Move it along, prospective UW students. There’s nothing to learn here.
Let's talk about other ways UW can make their business work!
As you know, the University of Washington is rapidly becoming the University of Elsewhere, all because they're allowed to charge higher out-of-state tuition, and they desperately need the extra money, because we taxpayers won't give them ours.
As an alumnus, there is nothing I'd like better than for the UW to be a going concern so they could stop sending me bad deals on expensive tours to Portugal to try to raise cash. I mean, OK, I got a bachelor's degree at their school once, 40 years ago. Now it's over. Time to move on.
Just kidding. I like the glossy brochures. But I'm not paying to go to Portugal. The point is the U needs to find other ways to scrape by. Let's help.
Charging high prices for spectator sports hasn't been working. It turns out the sports program just sucks up all the income from the ticket sales. Funding a college with a sports program turns out to be a lot like buying a case of canned beer for the change you can make off the empties when you take them to the recycler.
On the other hand, giving preference to out-of-state students who pay three times the tuition is a good start. Let's think about where that's trending.
It used to be, the purpose of having a state university paid for by taxes raised from the residents of a state was to provide the children of those residents a place to get a higher education. Clearly, if my children are going to be passed over for rich kids from Central Lower Slobbovia whose parents don't pay taxes here, we've compromised said purpose. Why not put it completely out of its misery?
Nobody in this state needs an education in our modern economy. Thanks to outsourcing, our businesses don't ever need our citizens to be educated.
What's that, you say? "But, Wes, how will our citizens make enough to be customers to our businesses?" No problem, we can outsource our residency!
By "outsource" residents, I really mean, "export" them. As soon as they're gone from here, we can stop caring whether they have money. It will be somebody else's problem. Plus, we won't need to pay to provide them services. And we'd be doing them a favor. By being exported out of state, they'll have a better chance of getting into the UW!
The idea is really just an extension of the "move along" philosophy we apply to homeless people. Say someone born and raised in Seattle becomes homeless. It happens. Homeless people have to be from somewhere. It shouldn't surprise you that some of them are from here. But, even so, we define them as "transient," to send them the message that we don't care about them anymore, and we want them to "move along."
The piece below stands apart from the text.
Simulation summary

Formula  Space group  Case  Functional  D(E) averaged from about 0.2 eV below to about 0.2 eV above EF [states/eV per atom]  Spin polarisation in the vicinity of the Fermi level [%]  max. atomic spin moment ms [Bohr magnetons]
tetragonal Co2Cu(100)  I4/mmm  5.1 Å film  DFT-PBE  0.889  -60.80  1.868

Instead of applying "move along" to just homeless people, we can apply it to anybody who can't get an upper management job at a firm that only uses labor in Saipan. And instead of just sending the message "move along," we actually move them along. It's what trains and luggage are for.
With fewer but wealthier state residents, the UW's problems will ease, because the school will be able to scale down. The same percentage of residents can be admitted with fewer professors. School equipment can be sold off to other, better, schools, in better states, to make some extra change.
The goal will be to reshape the demographics of Washington State to make it the next best thing to the Cayman Islands, where there are more registered businesses than people. People are too much trouble. They're expensive and filthy.
When all we have here are a few bed and breakfasts for the passing corporate executives, Washington State will be a paradise for those we allow to remain, where anyone left can get an advanced degree in the one remaining UW College of Hotel Administration.